Among the entries that follow, some lines contain the word "sheet". Show all of them.

> Supplied information:
*** Begin section ***
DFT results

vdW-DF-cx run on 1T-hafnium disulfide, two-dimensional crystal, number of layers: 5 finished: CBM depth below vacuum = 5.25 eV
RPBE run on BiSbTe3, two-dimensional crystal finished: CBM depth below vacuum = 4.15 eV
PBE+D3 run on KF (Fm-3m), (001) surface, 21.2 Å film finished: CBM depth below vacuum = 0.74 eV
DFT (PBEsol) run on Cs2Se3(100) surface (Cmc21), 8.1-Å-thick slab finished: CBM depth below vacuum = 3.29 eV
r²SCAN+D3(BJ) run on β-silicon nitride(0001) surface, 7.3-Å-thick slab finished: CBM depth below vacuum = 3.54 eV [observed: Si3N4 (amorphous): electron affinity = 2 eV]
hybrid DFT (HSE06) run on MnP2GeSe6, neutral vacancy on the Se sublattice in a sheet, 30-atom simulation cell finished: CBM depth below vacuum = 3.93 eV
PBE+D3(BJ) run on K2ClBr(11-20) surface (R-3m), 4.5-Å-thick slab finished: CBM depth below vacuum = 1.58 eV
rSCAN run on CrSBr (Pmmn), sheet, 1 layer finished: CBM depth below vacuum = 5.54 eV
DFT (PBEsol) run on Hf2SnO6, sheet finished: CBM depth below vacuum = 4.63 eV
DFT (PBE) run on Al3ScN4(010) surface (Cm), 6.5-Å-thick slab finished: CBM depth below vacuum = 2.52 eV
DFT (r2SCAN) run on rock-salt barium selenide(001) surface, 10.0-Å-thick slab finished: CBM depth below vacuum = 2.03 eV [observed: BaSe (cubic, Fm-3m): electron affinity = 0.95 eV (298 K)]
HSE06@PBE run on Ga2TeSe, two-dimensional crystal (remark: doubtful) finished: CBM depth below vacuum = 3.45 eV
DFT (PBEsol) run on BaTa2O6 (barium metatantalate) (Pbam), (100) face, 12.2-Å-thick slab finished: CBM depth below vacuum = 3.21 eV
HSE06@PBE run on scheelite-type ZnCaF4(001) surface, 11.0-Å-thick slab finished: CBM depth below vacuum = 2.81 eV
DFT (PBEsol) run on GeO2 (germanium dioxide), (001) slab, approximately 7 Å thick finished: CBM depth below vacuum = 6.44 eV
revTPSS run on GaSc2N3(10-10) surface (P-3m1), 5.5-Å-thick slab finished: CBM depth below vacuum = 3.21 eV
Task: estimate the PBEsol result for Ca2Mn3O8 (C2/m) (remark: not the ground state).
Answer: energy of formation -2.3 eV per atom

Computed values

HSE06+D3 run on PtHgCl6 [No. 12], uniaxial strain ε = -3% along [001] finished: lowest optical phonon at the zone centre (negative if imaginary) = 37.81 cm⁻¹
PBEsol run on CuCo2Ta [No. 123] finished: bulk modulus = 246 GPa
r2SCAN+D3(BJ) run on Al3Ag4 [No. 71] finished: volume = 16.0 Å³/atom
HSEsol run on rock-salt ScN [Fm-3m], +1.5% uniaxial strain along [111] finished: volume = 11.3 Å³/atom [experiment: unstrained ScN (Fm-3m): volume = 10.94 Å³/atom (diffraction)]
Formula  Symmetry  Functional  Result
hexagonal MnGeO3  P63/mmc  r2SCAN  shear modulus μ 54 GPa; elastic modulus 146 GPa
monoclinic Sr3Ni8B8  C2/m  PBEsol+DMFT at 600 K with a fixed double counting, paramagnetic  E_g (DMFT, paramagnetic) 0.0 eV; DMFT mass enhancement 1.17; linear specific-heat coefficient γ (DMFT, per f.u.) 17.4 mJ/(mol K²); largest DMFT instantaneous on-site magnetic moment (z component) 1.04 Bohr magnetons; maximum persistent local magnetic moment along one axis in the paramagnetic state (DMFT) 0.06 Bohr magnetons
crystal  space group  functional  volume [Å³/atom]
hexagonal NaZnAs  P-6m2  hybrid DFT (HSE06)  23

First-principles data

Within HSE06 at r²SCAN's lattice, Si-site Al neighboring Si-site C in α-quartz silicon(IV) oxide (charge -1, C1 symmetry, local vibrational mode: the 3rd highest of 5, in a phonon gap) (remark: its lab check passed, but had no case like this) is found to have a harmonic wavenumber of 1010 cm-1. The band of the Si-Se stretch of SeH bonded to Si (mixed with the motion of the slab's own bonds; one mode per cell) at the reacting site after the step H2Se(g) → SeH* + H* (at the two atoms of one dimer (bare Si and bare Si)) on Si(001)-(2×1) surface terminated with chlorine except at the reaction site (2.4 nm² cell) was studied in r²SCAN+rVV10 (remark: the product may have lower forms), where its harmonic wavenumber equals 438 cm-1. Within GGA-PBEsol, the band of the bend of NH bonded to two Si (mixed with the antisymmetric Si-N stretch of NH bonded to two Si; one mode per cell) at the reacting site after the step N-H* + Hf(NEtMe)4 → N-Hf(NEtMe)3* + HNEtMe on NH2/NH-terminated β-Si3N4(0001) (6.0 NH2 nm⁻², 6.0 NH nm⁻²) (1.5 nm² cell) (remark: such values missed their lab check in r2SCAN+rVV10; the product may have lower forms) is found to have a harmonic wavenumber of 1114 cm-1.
*** End section ***
> Reply to the task:
hybrid DFT (HSE06) run on MnP2GeSe6, neutral vacancy on the Se sublattice in a sheet, 30-atom simulation cell finished: CBM depth below vacuum = 3.93 eV
rSCAN run on CrSBr (Pmmn), sheet, 1 layer finished: CBM depth below vacuum = 5.54 eV
DFT (PBEsol) run on Hf2SnO6, sheet finished: CBM depth below vacuum = 4.63 eV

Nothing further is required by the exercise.